REQUIREMENT:
From the excerpt below on the day care abuse ruling, list every person mentioned by name.

DOCUMENT TEXT:

===

But the aspect of Borenstein's ruling that may have the broadest implications for other cases around the country, prosecutors said, was his assertion that in LeFave's new trial, the children whose evidence made the prosecution's case should not be allowed to testify.
"It's concerning because not only did he determine that the interviews in the case were improper, he determined that the children could not testify," said Lynn Rooney, chief of the Family Protection Unit in the Middlesex County district attorney's office.
"He's in effect found her not guilty, because without the children, we don't have a case that we can prosecute."
The prosecution will appeal the ruling to the Massachusetts Supreme Judicial Court, she said, and if the appeal fails, will consult with the families involved about whether they could endure another trial, more than a decade after the first.
Fells Acres is one of the last cases pending among the wave of major day care sexual-abuse trials in the 1980s -- including California's McMartin preschool case, the Little Rascals Day Care Center in Edenton, N.C., and the Wee Care Day Nursery in Maplewood, N.J.
Several of the convictions in those cases have been overturned as questions have mounted over whether interviewers had prodded suggestible children into fabricating stories of abuse.
But groups that work on behalf of defendants said yesterday's ruling may help the hundreds of people falsely accused of child sexual abuse in day care or custody cases who remain in jail.
James Sultan, LeFave's lawyer, said that when the Amirault case was tried in the mid-1980s, "it was really the dark ages of child sex-abuse investigations, and people didn't know how to question children properly. And at the time, the prevailing wisdom was that you really had to push and prod, and 'Don't take no for an answer' was the mantra of the investigator at the time."

===

INFORMATION SUPPLIED:
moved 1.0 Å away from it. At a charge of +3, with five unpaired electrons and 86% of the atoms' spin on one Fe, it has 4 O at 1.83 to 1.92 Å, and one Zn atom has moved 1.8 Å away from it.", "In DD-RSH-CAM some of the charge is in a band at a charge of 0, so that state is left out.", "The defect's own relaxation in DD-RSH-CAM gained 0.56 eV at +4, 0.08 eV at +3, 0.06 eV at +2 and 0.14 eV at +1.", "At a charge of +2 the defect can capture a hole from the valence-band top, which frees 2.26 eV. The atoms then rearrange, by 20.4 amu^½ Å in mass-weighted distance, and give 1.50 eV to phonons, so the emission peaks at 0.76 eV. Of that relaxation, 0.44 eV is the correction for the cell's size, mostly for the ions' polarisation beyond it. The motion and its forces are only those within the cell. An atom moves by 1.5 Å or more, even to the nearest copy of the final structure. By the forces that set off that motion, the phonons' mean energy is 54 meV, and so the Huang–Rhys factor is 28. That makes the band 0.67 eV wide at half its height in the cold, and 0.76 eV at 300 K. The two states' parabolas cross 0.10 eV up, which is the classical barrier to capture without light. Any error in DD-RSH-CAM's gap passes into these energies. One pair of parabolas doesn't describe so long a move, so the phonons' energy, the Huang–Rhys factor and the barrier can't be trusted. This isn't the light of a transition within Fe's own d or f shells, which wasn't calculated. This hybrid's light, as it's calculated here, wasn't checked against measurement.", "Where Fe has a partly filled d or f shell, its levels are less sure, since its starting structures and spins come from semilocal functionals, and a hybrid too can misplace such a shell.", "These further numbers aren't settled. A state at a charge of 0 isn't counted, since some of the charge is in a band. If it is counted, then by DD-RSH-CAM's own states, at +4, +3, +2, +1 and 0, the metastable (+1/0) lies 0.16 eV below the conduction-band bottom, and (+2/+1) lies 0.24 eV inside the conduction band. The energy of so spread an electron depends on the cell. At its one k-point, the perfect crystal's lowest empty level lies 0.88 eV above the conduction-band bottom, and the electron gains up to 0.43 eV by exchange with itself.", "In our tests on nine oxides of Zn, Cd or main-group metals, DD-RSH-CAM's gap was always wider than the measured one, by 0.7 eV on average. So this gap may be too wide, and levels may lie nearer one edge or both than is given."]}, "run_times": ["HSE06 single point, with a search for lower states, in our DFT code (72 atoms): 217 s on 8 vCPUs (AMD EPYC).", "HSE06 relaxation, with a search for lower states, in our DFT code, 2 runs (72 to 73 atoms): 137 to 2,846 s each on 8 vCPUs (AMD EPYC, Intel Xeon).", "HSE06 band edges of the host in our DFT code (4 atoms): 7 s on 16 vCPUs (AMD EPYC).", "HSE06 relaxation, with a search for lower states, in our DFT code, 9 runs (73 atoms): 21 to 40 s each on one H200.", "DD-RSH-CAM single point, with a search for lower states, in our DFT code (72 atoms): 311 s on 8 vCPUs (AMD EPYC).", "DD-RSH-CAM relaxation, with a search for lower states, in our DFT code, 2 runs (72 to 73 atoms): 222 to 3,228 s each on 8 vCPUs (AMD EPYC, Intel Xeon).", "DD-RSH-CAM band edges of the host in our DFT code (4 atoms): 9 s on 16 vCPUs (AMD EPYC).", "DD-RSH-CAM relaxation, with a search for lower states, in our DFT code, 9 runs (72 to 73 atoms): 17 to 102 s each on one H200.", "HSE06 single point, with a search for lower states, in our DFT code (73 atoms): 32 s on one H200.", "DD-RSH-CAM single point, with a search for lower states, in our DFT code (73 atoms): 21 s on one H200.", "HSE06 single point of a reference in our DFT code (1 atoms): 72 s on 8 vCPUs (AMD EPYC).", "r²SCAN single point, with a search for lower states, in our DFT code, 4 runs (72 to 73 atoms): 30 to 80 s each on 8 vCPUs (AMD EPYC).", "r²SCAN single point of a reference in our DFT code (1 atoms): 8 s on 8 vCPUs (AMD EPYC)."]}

===

SOLUTION TO THIS EXERCISE:
Borenstein, LeFave, Lynn Rooney, James Sultan